Precision Rotation: Flipped Classroom

Lance Knowles applies real-world knowledge to the implementation of the Flipped Classroom

Educators around the world are looking for ways to reform education.

Dropout rates and poor results for too many students are affecting national competitiveness in the global economy. Awareness is growing that much of current education is irrelevant, demotivating, and ineffective.

Despite this realization, many schools continue to emphasize memorization and the accumulation of irrelevant knowledge, such as the names of Egypt’s pharaohs. Not only does this fail to motivate large numbers of students, but it may even impede their ability to learn or think on their own. Critical thinking may involve memory and memorized facts, but the process of thinking itself can only be developed through practice and problem solving. Critical thinking is not the regurgitation of facts or replication of problem-solving techniques. It involves the subconscious recognition and manipulation of concepts and relationships.

So, the goal should be to help students develop their critical thinking and problem-solving skills—whether it be for language learning or mathematics.

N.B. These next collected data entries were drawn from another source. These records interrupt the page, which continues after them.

DFT-PBEsol gives TiPtSi (F-43m) (remark: doubtful) an average electronic part of the relative permittivity of 17.99 and a zero-frequency electronic refractive index (directional average) of 4.241.
DFT-PBEsol gives a neutral vacancy on the Cd sublattice in ordered Mg₀.₅Cd₀.₂₅Zn₀.₂₅O (P3m1) (32 atoms per supercell, pure elements as reference) an energy of formation of 4.80 eV.
SevenNet-0 (machine-learned potential) gives the (100) facet of HfCoNiSi₂ (I4̄m2) (thickness t = 5.5 Å) a surface formation energy of 2.03 J m⁻².
RPBE predicts that a sheet of NbWS4 (Cm) (1 layer) (remark: doubtful: it includes the strain energy of another functional's geometry) has a ΔEf of -0.82 eV/atom.
DFT (LDA) gives CsFe₂As₂ (I4/mmm) an average DOS within approximately ±0.2 eV of the Fermi level of 0.872 states/eV per atom, a spin polarisation in the vicinity of the Fermi level of -68.40 % and a maximum local spin moment of 0.954 μ_B.
DFT (LDA) predicts that the (111) facet of AuCu3-type MgPd₃ (thickness t = 6.8 Å) (remark: doubtful: it includes the strain energy of another functional's geometry) has a surface formation energy of 1.68 J m⁻².
In experiments on ZnTe (zincblende (B3), F-43m), the formation enthalpy is -0.624 eV/atom (298 K). WC gives hexagonal zinc telluride (P6₃mc) (remark: doubtful: it includes the strain energy of another functional's geometry) a ΔEf of -0.39 eV/atom.
DFT-PBE predicts that the (111) facet of Cu3Au-type ScIr₃ (thickness t = 6.7 Å) has an E_vac − EF of 4.28 eV.
DFT-PBEsol gives TiTa₇Al₂C₆ (P3m1) an average DOS within approximately ±0.4 eV of the Fermi level of 0.247 states/eV per atom.
PBE+D3(BJ) gives ordered Hf₀.₂₅Zr₀.₂₅Ti₀.₅Se₂ (P2/m) an average DOS within approximately ±0.4 eV of the Fermi level of 0.253 states/eV per atom.
DFT (LDA) gives Cd4Se3S (P-43m) a Voigt–Reuss–Hill shear modulus of 16.86 GPa, a VRH Young's modulus of 46.11 GPa and a mixing energy relative to CdS and CdSe in the F4̄3m structure of 3.724 meV/atom.
PW91 predicts that Fe incorporated on the Co sublattice in delafossite PdCoO₂ (R3̄m) (14.3% Fe doping) has an average DOS within approximately ±0.4 eV of the Fermi level of 0.387 states/eV per atom, a spin polarisation in the vicinity of the Fermi level of -28.04 % and a maximum local spin moment of 1.014 μ_B.
rev-vdW-DF2 predicts that ordered NbW₀.₅Mo₁.₅S₃Se₃ (P6̄2m) has a density of 6.250 g/cm3, an avg. NN distance rNN of 2.486 Å, a lattice constant a of 5.698 Å, a cell length c of 12.51 Å, a mean nearest-neighbour (NN) distance of tungsten for a coordination number of 6 of 2.426 Å and a mean nearest-neighbour (NN) distance of niobium for a coordination number of 6 of 2.472 Å.
PBE+D3(BJ) predicts that a sheet of NbSSe (P63mc) (3 layers) has a DOS at the Fermi level of 0.985 states/eV per atom.
DFT-PBEsol gives a 2D slab of ordered FeS₀.₅Te₀.₅ (remark: doubtful) an E_vac − EF of 4.88 eV.
DFT-r2SCAN predicts that Bi substituting for Se (next to 3 Hg and 1 Zn) in HgZnSe2 (P3m1) (1 in 16) has a substitutional energy of 1.86 eV.
DFT-PBE predicts that In₂CTe (R3m) (remark: doubtful) has a Voigt–Reuss–Hill shear modulus of 20.11 GPa, a VRH Young's modulus of 52.68 GPa, an elastic stiffness coefficient c11 of 98.42 GPa, an elastic stiffness coefficient c12 of 34.48 GPa, an elastic stiffness coefficient c13 of 19.48 GPa and an elastic stiffness coefficient c33 of 77.74 GPa.
PBE+D3(BJ) gives a sheet of WMoTe4 (Cm) (2 layers) a cleaving energy of 0.60 J m⁻².
r²SCANh predicts that Li incorporated on the Be sublattice in alpha-quartz beryllium difluoride (P3₁21) (16.7% Li doping) has a calculated widest DOS gap near the Fermi level EF of 8.186 eV, a calculated E_LUMO − E_HOMO of 0.000 eV, a total magnetic moment per cell of 1 μ_B and a maximum local spin moment of 0.225 μ_B.
As measured, CsI (Pm-3m) has an ionisation energy of 6.45 eV (photoelectric threshold). DFT-PBEsol gives the (001) facet of rock-salt caesium iodide (thickness t = 15.3 Å) an ionization potential of 5.48 eV.
DFT (LDA) gives the (100) facet of Mg₅ZnO₆ (C2/m) (thickness t = 6.4 Å) (remark: doubtful: it includes the strain energy of another functional's geometry) a surface formation energy of 1.24 J m⁻².
DFT-PBEsol predicts that the (0001) facet of LuOF (lutetium oxide fluoride) (R3̄m) (thickness t = 6.2 Å) has an ionization potential of 6.50 eV.
RPBE predicts that the (100) facet of Ga₂Ta₃ (P4/mbm) (thickness t = 10.2 Å) (remark: doubtful: it includes the strain energy of another functional's geometry) has a surface formation energy of 2.37 J m⁻².
DFT-PBE predicts that TiNiSi (F4̄3m) (remark: doubtful: it includes the strain energy of another functional's geometry) has a ΔEf of -0.75 eV/atom.
DFT-PBEsol predicts that In3Ga3AsP5 (Cm) has a conduction-band effective mass of 0.06 mₑ.
DFT-PBE predicts that ScVNO (R3m) (remark: doubtful) has an average DOS within approximately ±0.2 eV of the Fermi level of 0.585 states/eV per atom and a mean carrier speed at the Fermi energy of 3.304 10⁵ m/s.
DFT-PBEsol predicts that ordered In₀.₈Al₀.₂As (R3m) has a Voigt–Reuss–Hill shear modulus of 27.57 GPa, a VRH Young's modulus of 71.45 GPa, an elastic stiffness coefficient c11 of 99.54 GPa, an elastic stiffness coefficient c12 of 41.45 GPa, an elastic stiffness coefficient c13 of 33.14 GPa and an elastic stiffness coefficient c33 of 110.3 GPa.
HSEsol predicts that HgCd2S2Se (P3m1) has a calculated bandgap of 0.84 eV.
optB88-vdW gives TiBiRu₂O₆ (R3) (remark: doubtful: it includes the strain energy of another functional's geometry) a ΔEf of -1.65 eV/atom.
Stillinger-Weber (force field) predicts that Cd₂HgSeTe₂ (Imm2) has a Voigt–Reuss–Hill shear modulus of 19.95 GPa and a VRH Young's modulus of 52.21 GPa.
DFT (LDA) predicts that Hf₄C₃N (Pm3̄m) has a calculated bandgap of 0.00 eV.
DFT (LDA) predicts that the (010) facet of ordered Sn₀.₂Ge₀.₈Se₀.₄Te₀.₆ (Cm) (thickness t = 4.1 Å) has an ionization potential of 4.78 eV.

From my experience as an educator for more than 35 years, I believe that doing this requires a better understanding of what motivates learners and how neural mechanisms facilitate skill acquisition. We should take full advantage of how the brain is designed to learn. In addition, we must incorporate external factors like social media into our approach.

Emphasizing Skills
Knowledge is highly compartmentalized and can quickly go out of date. Problem solving and critical thinking are skills that never go out of date and are useful in most professions and subject areas. As skills, they can only be developed through practice, not by feeding back information or solutions that have been demonstrated and copied.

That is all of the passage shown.